Zimbabwe’s President Robert Mugabe looks on during a rally marking Zimbabwe’s 32nd independence anniversary celebrations in Harare April 18, 2012.REUTERS/Stringer

“It’s very sad that we are seeing ugly fights in constituencies sponsored by sitting members of parliament and potential candidates,” he said at a rally to mark 32 years of independence from Britain.

Critics and opponents say Mugabe hung on to power in a 2008 election by rigging polls and allowing independence war veterans and the youth brigade of his ruling ZANU-PF to attack opposition candidates.

Addressing the rally, Mugabe, 88 years old and Zimbabwe’s ruler since independence, also said ZANU-PF would not back down from a highly criticised drive to force foreign firms to surrender majority stakes to locals.

The empowerment plan was meant to correct colonial injustices, he said.
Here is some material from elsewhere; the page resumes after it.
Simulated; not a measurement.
{"title": "Electromigration: the electrons' wind on Pd as it jumps into a vacancy of Pd2Si", "method": "Plane-wave PAW DFT, at 570 eV with a Fermi–Dirac smearing of 0.1 eV and no spin–orbit coupling, in a cell of 108 sites at the cold lattice. r²SCAN relaxed this named jump's ends, from shaken starts, and its path, by a nudged elastic band of five images that also tried three routes to the side, and searched its start and top for lower electronic states. Other routes through the crystal weren't searched here. On a spline through that band, and with no further relaxation, 13 images (half of them by symmetry) gave self-consistent Hamiltonians on 5×5×5 k-points, which the program projected on s, p and d orbitals on 2×2×2. The highest energy is that of a parabola through the top three. The wind is from our own script, and not from that program. It sets each Hamiltonian into the infinite crystal, solves for the scattered waves at the Fermi level (broadened by 0.06 eV) to all orders, fills them as a current would with one relaxation time for all, and sums their work on the atom and its yielding neighbours. Between images it interpolates the Hamiltonians by a cubic, and takes more points of that wherever the force peaks. PBEsol, RPBE and LAK take the same path, scaled to each one's own volume of the crystal, and start from the same spin state. This is a jump in the bulk, whereas atoms in a thin line mostly move along its boundaries and faces. LAK's energies aren't given.", "our tests": "From cells of 64 sites to ones of 108 or 125, r²SCAN's K changed by 1 to 11% for the own atoms of Al, Cu and Mo, by 9 µΩ·cm (over half of a value near zero) for Rh's, and by 40% for Ni in NiAl. From about 100 sites to twice as many, it changed by 7% for that jump and by 4% for one of Al in CuAl2. Twice as many images changed it by 2% or less for Mn in Cu and Nb in Al3Nb, by 3 and 12 µΩ·cm (17% and nearly all, of values near zero) for Ir in IrAl and Rh in RhSi, and by 6 to 48% for Co in Cu, Rh, Ir, W and Co2Si, whose electronic state seems to switch on the way. A band of 11 images changed it by at most 5% in five crooked jumps, and twice the broadening raised Mo's by 11%. On unrelaxed jumps in PBEsol, a rough second route through the program's own linear response gave the force at the top within about 15% in Cu and Al and 35% in Mo. The single relaxation time is untested, and matters most where electrons and holes nearly cancel.", "lab check": "This method missed its lab check. Against 14 firmly measured effective charges times resistivities, nearly all in noble or simple metals, the main method had the wrong sign in 1 (sodium, whose cold cell distorted), and erred by a factor of 1.7 on average, with a wrong sign counted as tenfold. Against 14 less certain ones it had the wrong sign in 4, and the factor was 3.3. In transition metals its sign was wrong in 3 of 4. Most measurements include the direct force, and laboratories differ severalfold. We found none for Ru, Mo, Rh, Ir, W or a compound.", "host": {"formula": "Pd2Si", "structure": "Fe2P type", "space group": "P-62m (189)", "a, b and c in r²SCAN, Å": [6.471, 6.471, 3.502], "note": "In r²SCAN this crystal distorts easily beside a defect, by an amount that depends on the cell's shape."}, "jump": {"sites": "from the Pd site 3f to another", "length, Å": 2.97, "in units of a, b and c": [0.26, -0.26, 0.0], "its path, in r²SCAN": "With its copies this jump leads only among a few sites, so it carries no matter by itself."}, "result": {"about": "K is the current's work over the whole jump, divided by the jump's length, the charge e and the current density. It's negative where the atom is pushed along the electrons' flow, towards the anode, and K over the metal's resistivity is the wind's part of this jump's effective charge Z*. The field's direct force isn't in it. An element's measured Z* combines all the jumps that carry it through the crystal, and a solute's also has the flow of vacancies around it.", "the wind's coefficient K, in µΩ·cm, for a current along the jump": {"r²SCAN": -143, "PBEsol": -151, "RPBE": -144, "LAK": -140}, "K with the Fermi level 0.05 eV lower and higher, in r²SCAN": [-146, -141], "direction": "As calculated, with the current along the jump, the wind pushes it along the electrons' flow in each method, and their range is 8% of their mean. K's real sign may be the opposite, since this method often had the wrong sign against the few, uncertain measurements in transition metals. This record's doubts may reach the sign too.", "the size of its mean force at 10 MA/cm², in r²SCAN, eV/µm": 0.14, "the highest energy over the start, with no current, eV": {"r²SCAN": 2.4, "PBEsol": 2.54, "RPBE": 2.15}, "rates": {"about": "The common logarithm of (kT/h) exp(−E/kT), per second, for this jump once the vacancy is there, with the highest energy as E. The prefactor is assumed, so it may be a power of ten or two off. In our tests, larger cells changed such barriers by up to 7%, or by up to about 2.5 powers of ten at 105 °C.", "105 °C": {"r²SCAN": -19.1, "PBEsol": -21.0, "RPBE": -15.8}, "400 °C": {"r²SCAN": -4.8, "PBEsol": -5.9, "RPBE": -2.9}}}, "along the path, in r²SCAN": {"the atom's progress along the jump at each image, Å": [0.05, 0.13, 0.28, 0.52, 0.82, 1.15, 1.49, 1.82, 2.15, 2.46, 2.7, 2.84, 2.92], "energy at each image, eV": [0.0, 0.08, 0.3, 0.81, 1.55, 2.18, 2.4, 2.18, 1.55, 0.81, 0.3, 0.08, 0.0], "K in each stretch between images, µΩ·cm": [167, 162, 145, 21, -282, -592, -594, -282, 21, 146, 164, 172], "its nearest atoms in r²SCAN, Å": {"at the start": ["1 Si at 2.38", "2 Si at 2.42", "1 Si at 2.45", "2 Pd at 2.83", "2 Pd at 2.84", "2 Pd at 2.85"], "at the top": ["2 Si at 2.26", "2 Pd at 2.58", "1 Si at 2.59", "1 Si at 2.60"]}, "the whole defect's resistivity, µΩ·cm per at.%": {"by our script, with Ziman's formula, along the jump": {"at the start": 17.4, "at the middle image": 55.5}, "at the start, as a mean over directions": {"by that formula": 16.2, "by the program's own solver, in r²SCAN": 14.2}}}, "doubts": ["Some of these results are doubtful; see the notes after them."], "series": ["The electrons' wind on the host atoms in conductors for wiring"], "structures, in r²SCAN": {"crystal": {"primitive vectors, Å": [[0.0, 0.0, 3.502], [6.4713, 0.0, 0.0], [-3.2356, 5.6043, 0.0]], "atoms, Å": ["Si 0 3.7362 0", "Si 3.2356 1.8681 0", "Si 0 0 1.751", "Pd 4.7587 0 0", "Pd -2.3794 4.1212 0", "Pd 0.8563 1.4831 0", "Pd 2.5472 0 1.751", "Pd -1.2736 2.2059 1.751", "Pd 1.9621 3.3984 1.751"], "supercell, in primitive vectors": [[0, 2, 1], [0, -1, -2], [-4, 0, 0]]}, "the jump's two sites, Å": [[4.7587, -0.0, 0.0], [7.3275, -1.4831, 0.0]], "the atom and its nearest at the start, from its first site": ["Pd 0.025 -0.051 0", "Si -1.511 -1.872 0.001", "Si 1.764 -0.093 -1.68", "Si 1.765 -0.092 1.681", "Si -1.502 1.86 0", "Pd -2.207 -0.016 -1.746", "Pd -2.207 -0.017 1.747", "Pd 0.657 -2.285 -1.64", "Pd 0.659 -2.285 1.64", "Pd 0.455 2.178 -1.727", "Pd 0.457 2.179 1.728", "Pd 2.601 1.432 -0.001", "Pd 0.02 -0.041 3.444", "Pd 0.02 -0.041 -3.444", "Si 1.742 -3.727 -0.001", "Si 1.717 3.713 0", "Pd -0.699 -4.114 -0.001", "Pd -3.896 -1.496 0", "Pd -3.883 1.468 0.001"], "the atom and its nearest at the top, from its first site": ["Pd 1.121 -1.017 0.001", "Si 1.745 0.052 -1.886", "Si 1.743 0.053 1.887", "Pd 0.347 -2.347 2.072", "Pd 0.351 -2.348 -2.072", "Si -1.361 -1.767 0", "Si 1.708 -3.551 0", "Pd 2.558 1.458 0", "Pd -0.635 -4.044 0", "Pd 0.314 2.062 1.647", "Pd 0.319 2.064 -1.648", "Pd 4.197 -0.181 1.652", "Pd 4.199 -0.182 -1.651", "Pd -2.061 0.015 1.583", "Pd -2.061 0.018 -1.585", "Pd 3.6 -3.266 -1.583", "Pd 3.603 -3.267 1.584", "Pd -0.011 0.004 3.554", "Pd -0.01 0.003 -3.554", "Pd 2.571 -1.492 3.555", "Pd 2.573 -1.491 -3.555"]}, "notes_on_the_results": {"doubts": ["Even the cell's outer half moves by 0.07 Å (rms), so the strain fills the cell. In our tests a larger cell changed K by 40% where that was 0.07 Å."]}, "run_times": ["r²SCAN relaxation of the perfect crystal (9 atoms): 19 s on 8 vCPUs (AMD EPYC).", "r²SCAN relaxations and nudged elastic band in the DFT code (107 atoms): 3,339 s on 16 vCPUs (AMD EPYC).", "r²SCAN relaxations and nudged elastic band in the DFT code (107 atoms): 223 s on one H200.", "r²SCAN single points along a jump, with their models in local orbitals, in the DFT code (107 atoms): 15,937 s on 32 vCPUs (Intel Xeon).", "PBEsol stresses of the perfect crystal, for its volume, in the DFT code (9 atoms): 35 s on 8 vCPUs (AMD EPYC).", "PBEsol single points along a jump, with their models in local orbitals, in the DFT code (107 atoms): 4,404 s on 32 vCPUs (Intel Xeon).", "RPBE stresses of the perfect crystal, for its volume, in the DFT code (9 atoms): 41 s on 8 vCPUs (AMD EPYC).", "RPBE single points along a jump, with their models in local orbitals, in the DFT code (107 atoms): 14,221 s on 32 vCPUs (Intel Xeon).", "LAK stresses of the perfect crystal, for its volume, in the DFT code (9 atoms): 40 s on 8 vCPUs (AMD EPYC).", "LAK single points along a jump, with their models in local orbitals, in the DFT code (107 atoms): 2,869 s on 32 vCPUs (AMD EPYC).", "r²SCAN residual resistivity in the DFT code (107 atoms): 344 s on 16 vCPUs (AMD EPYC)."]}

eV at 300 K. The two states' parabolas cross 1.9 eV up, which is the classical barrier to capture without light. Any error in DD-RSH-CAM's gap passes into these energies. Stiff modes rule the phonons' mean energy, so the Huang–Rhys factor is a lower bound. This hybrid's light, as it's calculated here, wasn't checked against measurement.", "That near the valence-band top, and at so high a charge, (+2/+1) may not lie in the gap at all, given the error of the correction for the cell's size. That near the conduction-band bottom, and at so high a charge, (0/−2) may not lie in the gap at all, given the error of the correction for the cell's size."]}, "run_times": ["HSE06 single point, with a search for lower states, in our DFT code (54 atoms): 125 s on 8 vCPUs (AMD EPYC).", "HSE06 relaxation, with a search for lower states, in our DFT code (54 atoms): 87 s on 8 vCPUs (AMD EPYC).", "HSE06 band edges of the host in our DFT code (2 atoms): 5 s on 16 vCPUs (AMD EPYC).", "HSE06 relaxation, with a search for lower states, in our DFT code, 5 runs (54 atoms): 10 to 15 s each on one H200.", "DD-RSH-CAM single point, with a search for lower states, in our DFT code (54 atoms): 146 s on 8 vCPUs (AMD EPYC).", "DD-RSH-CAM relaxation, with a search for lower states, in our DFT code (54 atoms): 109 s on 8 vCPUs (AMD EPYC).", "DD-RSH-CAM band edges of the host in our DFT code (2 atoms): 6 s on 16 vCPUs (AMD EPYC).", "DD-RSH-CAM relaxation, with a search for lower states, in our DFT code, 5 runs (54 atoms): 16 to 24 s each on one H200.", "HSE06 single point, with a search for lower states, in our DFT code (54 atoms): 13 s on one H200.", "DD-RSH-CAM single point, with a search for lower states, in our DFT code (54 atoms): 13 s on one H200.", "HSE06 single point of a reference in our DFT code, 2 runs (1 to 2 atoms): 11 to 28 s each on 8 vCPUs (AMD EPYC).", "r²SCAN+rVV10 single point, with a search for lower states, in our DFT code, 4 runs (54 atoms): 95 to 181 s each on 8 vCPUs (Intel Xeon).", "r²SCAN+rVV10 single point of a reference in our DFT code, 2 runs (1 to 2 atoms): 4 to 8 s each on 8 vCPUs (AMD EPYC, Intel Xeon).", "G₀W₀ of the host in our DFT code (2 atoms): 7 s on 16 vCPUs (AMD EPYC).", "G₀W₀ of a doped supercell in our DFT code, 2 runs (54 atoms): 72 to 76 s each on 16 vCPUs (AMD EPYC)."]}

Mugabe was forced into a power-sharing deal with long-time foe and now Prime Minister Morgan Tsvangirai after the 2008 election, which Western powers said was marred by ZANU-PF violence and intimidation.

Under the terms of the deal, elections must be held by next year with political reforms and a new constitution in place.

Tsvangirai slammed the drive against foreign firms as “greedy looting” and “political jingoism.”

“We have disagreed in this government because there are others who want to perpetuate the old culture of expropriation, looting and self-aggrandisement clad in new and misleading nomenclature such as indigenisation,” he said in an independence day statement.

Critics said the “indigenisation” drive is more aimed at filling ZANU-PF coffers ahead of elections than helping the majority of the population who struggle to get by on less than $1 a day.

On Monday, Indigenisation, Youth and Economic Empowerment Minister Saviour Kasukuwere, a ZANU-PF member, told Reuters that Harare expected to finalise the transfer of majority stakes in foreign mining companies to local blacks by the end of April.

Resource-rich Zimbabwe has the world’s second largest platinum reserves after neighbouring South Africa, as well as lucrative gold and diamond deposits.